Closed adam-rysanek closed 6 years ago
Regarding moisture:
ISO 13791:2012(E) - 5 Determination of internal humidity ... "Annex K provides a general overview of the calculation method for internal humidity, which is similar to that of internal air temperature (see 4.2.1). Annex K describes the calculation considering only the influx and outflux of moisture due to internal moisture production and ventilation, on the assumption that “walls and other internal items such as furniture and books” (described as “walls and others” from here on) do not absorb or desorb moisture. For the calculation considering moisture absorption into or desorption from walls and others, refer to Reference [15] in the Bibliography. This calculation can be somewhat more complex than that of considering only temperature because heat and moisture in walls and others interact with each other." ...
[15] IEA ANNEX41 “Whole building heat, air and moisture transport (MOIST-ENG)”,Final Report, Subtask 1, April 2008
The assumption that walls and other internals items do not absorb and desorb moisture is rubbish. I have a view about the relevancy of the CEN-ISO standards for the tropics.. but I'll leave that for another day. This study by US NREL should be quite useful. It shows the sensitivity of indoor humidity prediction to the type of moisture capacitance model used, and proposes solutions for transient simulation: http://www.nrel.gov/docs/fy13osti/57441.pdf
This is a year old issue. @gabriel-happle what is the status and action plan of this issue? if there is not a master student are you planning to incorporate this still?
I think we need this. Who does it is up to discussion.
closing this for now. We can find it again with the new label "References Archive".
From 3for2 and related studies in the last 2 years... here is my take on important and less important calibration parameters we've found for the accurate determination of total and peak energy consumption of 3for2 and similar spaces...
Highly important: Infiltration, Thermal and moisture capacitances, Shading (definitely don't overlook this, especially at early morning/evening due to adjacent structures/trees), System operational schedules (e.g., especially for high-performance, low-infiltration buildings), Occupant stochasticity with respect to comfort preferences (e.g., predisposition to low or high indoor temperatures, predisposition to using A/C when sleeping, at home, etc.);
Less important: Internal gains (at least for typical office and residential floor plates), Occupant stochasticity with respect to time (In my observation, Singapore is a special case where "atomic families" and workplaces still persist. I don't expect mean transient occupancy profiles in office and residences differing much from true stochastic profiles)

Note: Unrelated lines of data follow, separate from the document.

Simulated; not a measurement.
{"formula": "LiTl3U2Se6", "space_group": "C2/m", "property": "electric field gradients and quadrupole couplings", "method": {"name": "r²SCAN+rVV10", "program": "dft", "known_error": "In our tests on 74 crystals, none a known magnet or with a U, 83 quadrupole couplings lay typically 10% from the measured ones, but small ones can be far off, and in four salts with nearly degenerate d orbitals Fe's Mössbauer splittings were mostly 1.6 to 3 times too large."}, "notes": ["The gradients are for atoms at rest. Vzz is the tensor's principal value of largest size. A coupling is the size of eQVzz/h, for the isotope's tabulated quadrupole moment Q (Stone, IAEA, INDC(NDS)-0833, 2021). A site's number counts its element's sites in the structure's order.", "Spin–orbit coupling is left out, which can move the gradients at and beside Tl and U. In our tests it moved some heavy elements' by next to nothing, and Bi's in Bi₂Se₃ by over half.", "At Tl1, Tl2, Se1 and Se2, a coarser mesh of k-points may change the gradient by up to a quarter, or by 0.04 × 10²¹ V/m² where it is small.", "We haven't compared a gradient at Tl1 and Tl2 with measurement, so the known error doesn't cover it.", "The gradients are those of the magnetic state, whose order, uneven filling of the orbitals or slight distortion can give a site a gradient or an asymmetry that the structure's symmetry forbids. Where it makes a site's atoms differ, the largest is given. An NQR line leaves out the hyperfine field of that order, which would split it.", "The remaining notes are on the crystal's structure and ground state.", "A partly filled 5f shell has several states in r²SCAN, and a calculation can end in one that is up to 0.1 eV per atom above the lowest, with another gap and another ranking of the magnetic orders.", "The ground state's moments on uranium are the spins alone, without the orbital moments that spin–orbit coupling brings. The real moments on uranium, and their order, may be quite different, or they may vanish.", "r²SCAN puts the filled 5f levels of uranium too high and the empty ones too low, which can close a gap, and then makes its magnetic order unreliable.", "r²SCAN+rVV10 can give a metal moments that are too large, or that the real one lacks, and can choose the wrong order."], "caution": "Some of these results are doubtful; see the notes after them.", "structure": {"cell": {"a": 7.159, "b": 12.404, "c": 8.02, "beta": 107.02}, "sites": [["Li", "2a", 0, 0, 0], ["Tl", "2d", 0, 0.5, 0.5], ["Tl", "4h", 0, 0.1614, 0.5], ["U", "4g", 0, 0.3331, 0], ["Se", "4i", 0.2747, 0, 0.8007], ["Se", "8j", 0.2415, 0.1731, 0.2085]], "relaxed_in": "r²SCAN+rVV10", "starting_structure": "a calculated one from the Alexandria database"}, "values": {"sites": {"Li": {"Vzz_1e21_V_per_m2": -0.02}, "Tl1": {"Vzz_1e21_V_per_m2": -7.99, "asymmetry": 0.24}, "Tl2": {"Vzz_1e21_V_per_m2": -6.38, "asymmetry": 0.46}, "U": {"Vzz_1e21_V_per_m2": null}, "Se1": {"Vzz_1e21_V_per_m2": 3.24, "asymmetry": 0.43}, "Se2": {"Vzz_1e21_V_per_m2": 3.32, "asymmetry": 0.78}}}, "ground_state": {"method": "r²SCAN+rVV10", "program": "dft", "energy_above_hull_meV_per_atom": 0, "magnetic_order": "ferromagnetic"}, "notes_on_the_results": {"notes": ["In 10²¹ V/m², Vzz comes out as −2.16 (asymmetry 0.76) at U. That isn't given as a value, since the f shell may be partly filled, and this calculation can't be relied on for which of its orbitals are filled.", "At Li the asymmetry comes out as 0.81, with Vzz at 14° to its shortest bond (to Se), and 7Li's coupling and highest NQR line as 0.019 and 0.01 MHz. Only Vzz is given as a value, and it shows only that the gradient is near zero, since in a metal so small a one may be mostly the k-mesh's noise.", "Where the asymmetry is near 1, Vzz's sign and axis say little.", "The remaining notes are on the crystal's structure and ground state.", "The gap depends on the magnetic order: on the k-points of the final runs in r²SCAN+rVV10, an order with opposed spins at +14.9 meV per U has a gap of about 0.4 eV, where the given order has none.", "The ground state's bands, in r²SCAN+rVV10, touch or overlap only slightly, and that functional can close a real gap."]}, "run_times": {"this_property": ["r²SCAN+rVV10 single point with electric field gradients, 2 runs (12 atoms, spin-polarised): 2.1 min (294 k-points) and 3.0 min (525 k-points) on 16 vCPUs (Intel Xeon)."]}}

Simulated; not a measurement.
{"formula": "Mo2Si", "space_group": "I4/mcm", "property": "electron–phonon coupling and superconductivity", "method": {"name": "Harmonic phonons and their coupling to the electrons by linear response in r²SCAN, without spin–orbit coupling, and then the isotropic Eliashberg equations, with an assumed μ* of 0.13, the conventional value (arXiv:cond-mat/9604124), which we take at the phonons' root mean square energy", "program": "dft", "known_error": "In our tests on 39 superconductors it gave 0.3 to 5.5 times the measured transition temperature, and typically 1.3 times, on 20 its λ was typically 1.5 times the value inferred from experiment, and a few metals that hardly superconduct, or don't, got transitions of up to 12 K."}, "notes": ["The mesh of phonons stands for a supercell 15 Å wide. The electrons' smearing of 0.4 eV, with which the phonons were calculated, can hide a weak charge-density wave. For the sums over the Fermi surface, the phonons and their coupling were interpolated onto a much denser mesh.", "Our own script gets the gap at 0 K, which is Δ and not 2Δ, from the isotropic transition by Mitrović's fit, the coherence length from that gap, and the penetration depth from λ and the plasma energy, as means over directions for a crystal without defects."], "caution": "Some of these results are doubtful; see the notes after them.", "structure": {"cell": {"a": 5.93, "c": 4.922}, "sites": [["Mo", "8h", 0.1578, 0.6578, 0], ["Si", "4a", 0, 0, 0.25]], "relaxed_in": "r²SCAN", "starting_structure": "a calculated one from the Alexandria database"}, "values": {"electron_phonon_coupling_lambda": 0.67, "lambda_by_the_element_that_moves": {"Mo": 0.59, "Si": 0.07}, "three_lowest_branches_share_of_lambda_percent": 29, "most_strongly_coupled_share_of_the_zone_that_gives_half_of_lambda_percent": 46, "superconducting_temperature_K": 5.1, "superconducting_temperature_at_other_mu_star_K": {"0.10": 7.0, "0.16": 3.5}, "superconducting_temperature_anisotropic_K": 5.2, "superconducting_temperature_by_mcmillans_formula_K": 5.4, "superconducting_temperature_by_allen_and_dynes_formula_K": 5.6, "superconducting_gap_meV": 0.78, "gap_spread_percent": 37, "london_penetration_depth_nm": 53, "coherence_length_nm": 71, "sommerfeld_coefficient_with_phonon_enhancement_mJ_per_K2_per_mol_of_formula_units": 7.9, "states_of_both_spins_at_fermi_level_per_eV_per_atom": 0.67, "plasma_energy_eV": 4.8, "root_mean_square_fermi_speed_1e6_m_per_s": 0.44, "coupling_weighted_logarithmic_mean_phonon_energy_meV": 20, "coupling_weighted_root_mean_square_phonon_energy_meV": 24, "lambda_times_mean_square_phonon_energy_meV2": 370, "phonon_energy_below_which_half_of_lambda_lies_meV": 20, "highest_phonon_energy_meV": 61}, "ground_state": {"method": "r²SCAN", "program": "dft", "energy_above_hull_meV_per_atom": 61, "magnetic_order": "none"}, "notes_on_the_results": {"notes": ["The density of states is averaged over much less than 0.1 eV, and a mean over that range differs from it.", "The anisotropic transition temperature is from equations that let the gap vary over the Fermi surface, and follow the density of states away from the Fermi level. At a quarter of that temperature, the middle 90% of the states at the Fermi level have gaps of 0.66 to 0.95 meV, a spread of 37% of their mean.", "With an eighth of the points on the mesh for the Fermi surface, λ comes out 1% lower, and the transition 0.2 K lower. The full mesh's density of states is within 3% of the converged one. The phonons' own mesh wasn't refined. The phonons were calculated directly at none of the wavevectors that would double the primitive cell, so an instability there could be missed."]}, "run_times": {"this_property": ["r²SCAN single point, 2 runs (6 atoms): 3 s (5×5×5 k-mesh) and 7 s (10×10×10 k-mesh) on 4 vCPUs (AMD EPYC 9R45).", "r²SCAN relaxation (6 atoms, 8×8×8 k-mesh, 3 steps): 6 s on 4 vCPUs (Intel Xeon 6975P-C).", "r²SCAN DFPT electron–phonon coupling with its ground state, Boltzmann resistivity and Eliashberg equations (6 atoms, 6×6×6 k-mesh, 3×3×3 q-mesh, 18×18×18 fine k- and q-mesh): 57 min on 16 vCPUs (Intel Xeon).", "Together these used 15 vCPU-hours."]}}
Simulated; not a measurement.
{"formula": "NpH2Br8", "space_group": "C2/m", "property": "electric field gradients and quadrupole couplings", "method": {"name": "r²SCAN+rVV10", "program": "dft", "known_error": "In our tests on 74 crystals, none a known magnet or with a U, 83 quadrupole couplings lay typically 10% from the measured ones, but small ones can be far off, and in four salts with nearly degenerate d orbitals Fe's Mössbauer splittings were mostly 1.6 to 3 times too large."}, "notes": ["The gradients are for atoms at rest. Vzz is the tensor's principal value of largest size. A coupling is the size of eQVzz/h, for the isotope's tabulated quadrupole moment Q (Stone, IAEA, INDC(NDS)-0833, 2021). A site's number counts its element's sites in the structure's order.", "Spin–orbit coupling is left out, which can move the gradients at and beside Np. In our tests it moved some heavy elements' by next to nothing, and Bi's in Bi₂Se₃ by over half.", "The gradients are those of the magnetic state, whose order, uneven filling of the orbitals or slight distortion can give a site a gradient or an asymmetry that the structure's symmetry forbids. Where it makes a site's atoms differ, the largest is given. An NQR line leaves out the hyperfine field of that order, which would split it.", "Our tests had no ²H.", "The remaining notes are on the crystal's structure and ground state.", "A partly filled 5f shell has several states in r²SCAN, and a calculation can end in one that is up to 0.1 eV per atom above the lowest, with another gap and another ranking of the magnetic orders.", "The ground state's moments on neptunium are the spins alone, without the orbital moments that spin–orbit coupling brings. The real moments on neptunium, and their order, may be quite different, or they may vanish.", "r²SCAN puts the filled 5f levels of neptunium too high and the empty ones too low, so the real gap may be much wider than r²SCAN's, as it was by 1.5 to 2 eV in our tests of three dioxides.", "r²SCAN+rVV10 can choose the wrong magnetic order, or give one to a crystal that really has none."], "caution": "The crystal's structure or ground state is in some doubt; see the notes after the results.", "values": {"sites": {"Np": {"Vzz_1e21_V_per_m2": null}, "H": {"Vzz_1e21_V_per_m2": 1.98, "asymmetry": 0.01, "isotope": "2H", "quadrupole_coupling_size_MHz": 0.137, "highest_NQR_line_MHz": 0.103}, "Br1": {"Vzz_1e21_V_per_m2": 16.0, "asymmetry": 0.09, "Vzz_axis": "towards a neighbouring Np", "isotope": "79Br", "quadrupole_coupling_size_MHz": 119, "highest_NQR_line_MHz": 59.8}, "Br2": {"Vzz_1e21_V_per_m2": 66.9, "asymmetry": 0.05, "Vzz_axis": "along a (towards a neighbouring H)", "isotope": "79Br", "quadrupole_coupling_size_MHz": 499, "highest_NQR_line_MHz": 250}, "Br3": {"Vzz_1e21_V_per_m2": 15.9, "asymmetry": 0.15, "Vzz_axis": "towards a neighbouring Np", "isotope": "79Br", "quadrupole_coupling_size_MHz": 119, "highest_NQR_line_MHz": 59.6}}}, "structure": {"cell": {"a": 13.36, "b": 7.797, "c": 6.321, "beta": 89.69}, "sites": [["Np", "2a", 0, 0, 0], ["H", "4i", 0.2374, 0, 0.2989], ["Br", "4i", 0.1625, 0, 0.769], ["Br", "4i", 0.3442, 0, 0.2903], ["Br", "8j", 0.0784, 0.2373, 0.2413]], "relaxed_in": "r²SCAN+rVV10", "starting_structure": "a calculated one from the Open Quantum Materials Database"}, "ground_state": {"method": "r²SCAN+rVV10", "program": "dft", "energy_above_hull_meV_per_atom": 46, "magnetic_order": "antiferromagnetic"}, "notes_on_the_results": {"notes": ["In 10²¹ V/m², Vzz comes out as +2.26 (asymmetry 0.37) at Np. That isn't given as a value, since the f shell may be partly filled, and this calculation can't be relied on for which of its orbitals are filled.", "By Löwdin's projections, Br1's p orbital along the axis of Vzz holds 1.58 electrons, and the two across it 1.76 each on average; Br2's p orbital along the axis of Vzz holds 1.30 electrons, and the two across it 1.97 each on average; Br3's p orbital along the axis of Vzz holds 1.58 electrons, and the two across it 1.76 each on average. These counts move charge from anions to cations, so they compare only between sites with like neighbours, and to about 0.03 electron. In our tests such counts followed large changes of a gradient, but not always those of about 10%.", "The remaining notes are on the crystal's structure and ground state.", "The crystal's relaxation moved far from the starting structure."]}, "run_times": {"this_property": ["r²SCAN+rVV10 single point with electric field gradients (22 atoms, 64 k-points, spin-polarised): 99 s on 16 vCPUs (Intel Xeon).", "r²SCAN+rVV10 single point (22 atoms, 64 k-points, spin-polarised): 98 s on 16 vCPUs (Intel Xeon).", "Together these used 53 vCPU-minutes."]}}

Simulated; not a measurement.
{"formula": "La4ZnTe3", "space_group": "Cmmm", "property": "relaxed structure and formation energy", "method": {"name": "r²SCAN+rVV10", "program": "dft", "known_error": "On compounds with a large volume per atom in our tests, it missed measured formation enthalpies by 0.06 eV per atom and volumes by 1.7% on average. Its competing phases and elements may have used any of our builds. Put on one zero, their energies agreed within 0.13 meV per atom in nine of ten, but about one magnetic run in fifty ended in another state."}, "notes": ["A learned potential took the relaxation's first steps, and DFT finished it. No distortion of lower symmetry was looked for, except any that an order of spins or orbitals brings, so the crystal may be unstable against one.", "The values with spin–orbit coupling rest on a further run, with no atom moved. All the others leave it out.", "The hull is built from a list of measured and predicted phases of these elements, in the same method. Most of those were relaxed by a learned potential and then loosely by DFT, which in a few left the potential's cell as it was.", "The states at the Fermi level are averaged over about 0.1 eV.", "A label such as La1 counts that element's sites, in the structure's order.", "The formation energy is relative to double hcp La, hcp Zn and trigonal Te.", "Our list of phases has no other structure of this formula, so none was compared."], "values": {"formation_energy_eV_per_atom": -1.433, "energy_above_hull_meV_per_atom": 28, "cohesive_energy_eV_per_atom": 4.7, "band_gap_eV": 0.0, "states_at_fermi_level_per_eV_per_atom": 0.49, "unenhanced_sommerfeld_coefficient_mJ_per_K2_per_mol_of_atoms": 1.16, "density_g_per_cm3": 6.31, "volume_Å3_per_atom": 33.05, "magnetic_order": "none", "formation_energy_with_spin_orbit_eV_per_atom": -1.43, "band_gap_with_spin_orbit_eV": 0.0, "states_at_fermi_level_with_spin_orbit_per_eV_per_atom": 0.49, "dimensions_of_bonding": 3, "is_polar": false, "nearest_neighbours_Å": {"La–Zn": 3.12, "La–Te": 3.21}, "neighbours": {"La1": "2 Zn at 3.12 Å and 4 Te (2 at 3.22 and 2 at 3.30 Å)", "La2": "1 Zn at 3.13 Å and 5 Te (4 at 3.21 and 1 at 3.30 Å)", "Zn": "6 La (4 at 3.12 and 2 at 3.13 Å) [octahedron]", "Te1": "6 La at 3.30 Å", "Te2": "6 La (4 at 3.21 and 2 at 3.22 Å)"}, "lowest_mixture_of_other_formulas": [{"formula": "LaTe", "space_group": "Fm-3m", "share_of_atoms": 0.75, "formation_energy_eV_per_atom": -1.842, "structure_is_from": "the Materials Project"}, {"formula": "LaZn", "space_group": "Pm-3m", "share_of_atoms": 0.25, "formation_energy_eV_per_atom": -0.319, "structure_is_from": "the Materials Project"}], "energy_above_that_mixture_meV_per_atom": 28}, "structure": {"cell": {"a": 9.316, "b": 12.858, "c": 4.414}, "sites": [["La", "4g", 0.2628, 0, 0], ["La", "4j", 0, 0.2569, 0.5], ["Zn", "2c", 0.5, 0, 0.5], ["Te", "2d", 0, 0, 0.5], ["Te", "4e", 0.25, 0.25, 0]], "relaxed_in": "r²SCAN+rVV10", "before_relaxation": {"source": "a calculated one from the Alexandria database", "space_group": "Cmmm", "cell": {"a": 9.285, "b": 12.89, "c": 4.456}, "sites": [["La", "4g", 0.2603, 0, 0], ["La", "4j", 0, 0.2549, 0.5], ["Zn", "2c", 0.5, 0, 0.5], ["Te", "2d", 0, 0, 0.5], ["Te", "4e", 0.25, 0.25, 0]]}}, "notes_on_the_results": {"notes": ["Through its 4 Te, La1 shares edges with 5 La, and corners with 10 La (La–Te–La 84 to 180°). Through its 5 Te, La2 shares edges with 8 La, and corners with 9 La (La–Te–La 87 to 180°). That count leaves out Zn.", "The relaxed crystal is itself among the listed phases, one from Alexandria.", "No lower state came from starting with parallel spins. The first, coarse run had moments, which died in the relaxation."]}, "run_times": {"relaxation_and_ground_state": ["The learned potential PET-MAD, first guess at the structure, which DFT may not use (8 atoms): 9 s on 4 vCPUs (AMD EPYC).", "r²SCAN+rVV10 single point (8 atoms, 32 k-points, spin-polarised): 96 s on 4 vCPUs (Intel Xeon Platinum 8175M).", "r²SCAN+rVV10 relaxation, 2 runs (8 atoms, 144 k-points, spin-polarised, 4 steps): 72 to 80 s each on 4 vCPUs (Intel Xeon).", "r²SCAN+rVV10 single point, 4 runs (8 atoms): from 6 s (120 k-points, light settings) to 23 s (336 k-points) on 4 vCPUs, summing to 67 s.", "r²SCAN+rVV10 single point with band energies (8 atoms, 180 k-points, bands at 166 k-points): 43 s on 4 vCPUs (Intel Xeon 6975P-C).", "r²SCAN+rVV10 single point with density of states (8 atoms, 105 k-points, 840-point k-mesh for the density of states): 11 s on 16 vCPUs (AMD EPYC).", "r²SCAN+rVV10+SOC single point with density of states (8 atoms, 105 k-points, 840-point k-mesh for the density of states): 47 s on 16 vCPUs (AMD EPYC).", "Together these used 40 vCPU-minutes."]}}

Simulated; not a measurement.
{"formula": "Hf2AlGe3", "space_group": "Amm2", "property": "optical response and colour of a metal", "method": {"name": "r²SCAN", "program": "dft", "known_error": "In our tests on 21 metals, its reflectance near 633 nm missed the measured one by 4 percentage points in the median, but by 19 to 28 in copper, TiN and AuAl₂, and in an earlier test by 38 in VN."}, "notes": ["The spectrum is that of independent particles, without local fields or spin–orbit coupling. The free electrons' damping isn't calculated, but taken as 0.1 eV. The transitions between bands are smeared by 0.1 eV, and their lifetimes, which would smooth peaks and dips, are left out.", "A reflectance is a flat surface's at normal incidence, and the colour is that of its mirror reflection in daylight. They and ε are means over polarisations. The film is free-standing and has that mean ε, and the sunlight is AM1.5G. The sphere is far smaller than the wavelength, and a value for a range is a mean over photon energy. The dip is the lowest clear local minimum from 390 to 750 nm, and its place is only rough.", "The lowest plasmon is taken as the first energy at which ε₁ rises through zero with an ε₂ under 2, or under 5 if that zero is sharp. The strongest peak of energy loss can lie far higher. Over 8 eV ε₁ often grazes zero, so the plasmon can be many eV wide, and another zero could have counted. Its energy hasn't been tested against measurement."], "structure": {"cell": {"a": 3.765, "b": 3.797, "c": 14.806}, "sites": [["Hf", "2a", 0, 0, 0], ["Hf", "2b", 0.5, 0, 0.201], ["Al", "2a", 0, 0, 0.3501], ["Ge", "2a", 0, 0, 0.664], ["Ge", "2b", 0.5, 0, 0.5356], ["Ge", "2b", 0.5, 0, 0.8512]], "relaxed_in": "r²SCAN", "starting_structure": "a calculated one, made by putting other elements into a structure from the Materials Project or the Crystallography Open Database and relaxing it with the learned potential PET-OMat"}, "values": {"unscreened_plasma_energy_of_free_electrons_eV": 3.83, "least_unscreened_plasma_energy_over_polarisations_eV": 2.94, "polarisation_of_plasmon_and_onset": "along b", "lowest_plasmon_eV": 18.22, "interband_onset_eV": null, "reflectance_percent": {"450 nm": 52, "550 nm": 53, "633 nm": 50, "650 nm": 50}, "permittivity_at_633_nm": {"ε1": 10, "ε2": 22}, "dip_in_reflectance": {"wavelength_nm": 650, "reflectance_percent": 50}, "interband_ε2": {"0.5 eV": 36, "0.75 eV": 32, "1 eV": 31, "1.25 eV": 26, "1.5 eV": 25, "2 eV": 22, "3 eV": 22, "5 eV": 14}, "colour_CIELAB": {"L*": 77, "a*": -1, "b*": 0, "C*": 1}, "sunlight_absorbed_by_an_opaque_piece_percent": 45, "daylight_through_a_10_nm_film_percent": 18, "width_of_hyperbolic_range_eV": 0.0, "absorption_of_a_small_sphere_in_water_um2_per_um3": {"400 to 700 nm": 9.4, "700 to 1350 nm": 4.7}, "mean_interband_ε2_from_800_to_2500_nm": 29}, "ground_state": {"method": "r²SCAN", "program": "dft", "energy_above_hull_meV_per_atom": 0, "magnetic_order": "none"}, "notes_on_the_results": {"notes": ["The free electrons' plasma energy is 3.83 eV (3.4 along a, 4.9 along b and 2.9 along c). The plasmon is given for light polarised along b, where the crystal conducts best. That polarisation's ε₁ first rises through zero at 1.21 eV, but with an ε₂ of 18 that is too damped to count as a plasmon. The lowest zero that is sharp, or has little loss, is the plasmon at 18.22 eV.", "For light polarised along b, the ε₂ of the transitions between bands is already over 1 at 0.3 eV, the lowest energy that is looked at, so no onset is given. A clear window, in which it stays under 1 just above the plasmon, is looked for only where the plasmon lies under 5 eV.", "At 633 nm, depending on the polarisation, it reflects 52% along a, 46% along b and 53% along c, a contrast of 7 points.", "The absorption of a small sphere of it in water has no strong, clear peak between 0.5 and 5 eV, but rises to 38 μm² per μm³ by 5 eV. The sphere's plasmon needs ε₁ near −3.5 and a small ε₂.", "From 2.92 eV to 3.79 eV, ε₁ is negative for one polarisation and positive for another, and that is the widest of several such stretches. But to count as hyperbolic it has to be larger in size than ε₂ in both, and no such range is 0.05 eV wide. Within that stretch it comes nearest at 3.46 eV, where ε is −0.36 + 26i along a, 3.1 + 20i along b and −3.1 + 20i along c."]}, "run_times": {"this_property": ["r²SCAN single point with independent-particle optics (6 atoms, 512 k-points, 256-point k-mesh for the optics, 91 bands, k·p interpolation between the k-points): 69 s on 4 vCPUs (AMD EPYC)."]}}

In the middle between "highly" and "less" important parameters are the classic cases of facade construction properties, air-con system properties, etc, but I view there is enough literature available to handle these with reasonable probabilistic accuracy. We needed special effort to deal with the capacitances and infiltration, for which we could find little relevant guidance on how to characterise these for the tropical context.